I have this power to choose and I choose freedom. I choose to see how inextricably connected I am with All That Is and to communicate deeply with consciousness as it presents itself in the present moment. I choose to surrender into being to dissolve the illusion of confinement within me so that I can truly experience the ultimate freedom. I let go of my definition of this moment. What arrives is truth, reality, the freedom to be exactly who I am, accepting my humanity, in love with life the way it is…
If I can just get quiet and still and go within and listen I can hear the heartbeat of the Universe. I can feel the deep peace that is my true nature. I can sense the oneness of being that is the truth of existence. Yeah, I should probably just get quiet and still and go within and listen more often.

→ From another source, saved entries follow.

Surrogate-model predictions for real and hypothetical materials.

ML-r2SCAN and HSE06 run on BaY2Mo4O16 (No. 15) finished: infrared intensity IIR of the strongest IR-active phonon = 3019 km/mol
ML-r²SCAN run on NaTlO (No. 12) finished: infrared intensity IIR of the strongest IR-active phonon = 528 km/mol
ML-r²SCAN run on vaterite-type ErBO3 (No. 15) finished: infrared intensity IIR of the strongest IR-active phonon = 829 km/mol
ML-r2SCAN+U and HSE06 run on Sc6Fe3Cu3O16 (No. 14) finished: infrared intensity IIR of the strongest IR-active phonon = 3504 km/mol
ML-r2SCAN+rVV10 and r2SCAN run on NaTlB2Te2Se2 (No. 1) finished: infrared intensity IIR of the strongest IR-active phonon = 580 km/mol
ML-r2SCAN+U and HSE06 run on Li3FeAgO5 (No. 39) finished: infrared intensity IIR of the strongest IR-active phonon = 1406 km/mol
ML-r²SCAN run on Ba2Li3Ge2O4F9 (No. 14) finished: infrared intensity IIR of the strongest IR-active phonon = 646 km/mol
ML-r²SCAN run on LiPSeO5 (No. 2) finished: infrared intensity IIR of the strongest IR-active phonon = 1232 km/mol
ML-r²SCAN run on Ca2Mg(CO3)3 (No. 165) finished: infrared intensity IIR of the strongest IR-active phonon = 5673 km/mol
ML-r2SCAN and HSE06 run on NaSiBO4 (No. 173) finished: infrared intensity IIR of the strongest IR-active phonon = 1668 km/mol
ML-r2SCAN+U and HSE06 run on MgVP4O12 (No. 15) finished: infrared intensity IIR of the strongest IR-active phonon = 2008 km/mol
ML-r²SCAN run on Tb2Ag2Se3S (No. 109) finished: infrared intensity IIR of the strongest IR-active phonon = 691 km/mol
ML-r2SCAN+rVV10 and r2SCAN run on NaMgInSe3 (No. 8) finished: infrared intensity IIR of the strongest IR-active phonon = 208 km/mol
ML-r2SCAN+U and HSE06 run on Ni3Co4(PO4)6 (No. 2) finished: infrared intensity IIR of the strongest IR-active phonon = 5297 km/mol
ML-r2SCAN+rVV10 and r2SCAN run on Ca2SrSbAs (No. 36) finished: infrared intensity IIR of the strongest IR-active phonon = 303 km/mol
ML-r2SCAN+U and HSE06 run on NiNb2O6 (No. 2) finished: infrared intensity IIR of the strongest IR-active phonon = 1853 km/mol
ML-r2SCAN+U and HSE06 run on Cs3Zn2TeWO3F9 (Pnma) finished: infrared intensity IIR of the strongest IR-active phonon = 908 km/mol
ML-PBEsol+U run on BaTi2O5 (C2) finished: infrared intensity IIR of the strongest IR-active phonon = 1590 km/mol
ML-r²SCAN run on SrTeS4 (No. 60) finished: infrared intensity IIR of the strongest IR-active phonon = 282 km/mol
ML-r²SCAN run on Bi2Si4O11 (C2/c) finished: infrared intensity IIR of the strongest IR-active phonon = 2476 km/mol
ML-r²SCAN run on Ca2PdO4 (Pbam) finished: infrared intensity IIR of the strongest IR-active phonon = 1307 km/mol
ML-r2SCAN+rVV10 and HSE06 run on Ba3LiNb2Ge4N11 (No. 19) finished: infrared intensity IIR of the strongest IR-active phonon = 3700 km/mol
ML-r2SCAN+rVV10 and r2SCAN run on GeSeS (No. 12) finished: infrared intensity IIR of the strongest IR-active phonon = 371 km/mol
ML-r²SCAN run on Rb2Al2Si3S5O5 (No. 14) finished: infrared intensity IIR of the strongest IR-active phonon = 1530 km/mol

Jaded, yet plugging along at this thing called daily life. I want so much to be understood by someone who doesn’t charge me an hourly rate. I’m tired of being tired, tired of being grumpy, tired of being overextended. Every day I write what I’m grateful for, I remember how blessed I am, I give thanks. And, I’m waiting for more. I’m waiting for ease, for connection, for direction. Maybe I shouldn’t wait, but who has the energy to leap up, go out, and manifest a whole new life? I’ll just breathe and see if I can reclaim my sanity.
Looking out through these eyes I sometimes forget that what others see is no less valid than what appears true to me. When I get still and look within I envision a universe where all truths can coexist respectfully leaving space for what is true for you and what is true for me.
I was sifting through mountains of papers looking for something. One of the mountains shifted, sending an avalanche to the floor. And then in the next second, another avalanche. And I said, Okay, me too. So I fell to the floor, lay down on my back, stared up at the track lighting on my ceiling. Here we all are, on the floor. Now what? I felt my body was tired. I didn’t want to search anymore. I knew that whatever it was, either it would turn up, or I would replace it. So I went upstairs, and I got in bed, and had dreams about mountains and avalanches.
Don’t wait until the end of the day to say the good things in your heart. By the end of the day your tired body and mind will speak louder, and what comes out then will not be nearly as helpful as the sweet nectar flowing from your gloriously loving heart.
It’s a simple way, a simple truth, a simple life— to simply open your heart to all that is. The trouble is, you don’t need a product or an expert to show you how to use it, and so this way isn’t advertised, and so most of us don’t know about it. But I promise you, I will spend my whole life living this open-hearted way as much as I can. And maybe my open heart could help other hearts to open along this path I walk. To know that I coaxed just one heart open by living my simple life… now that’s success!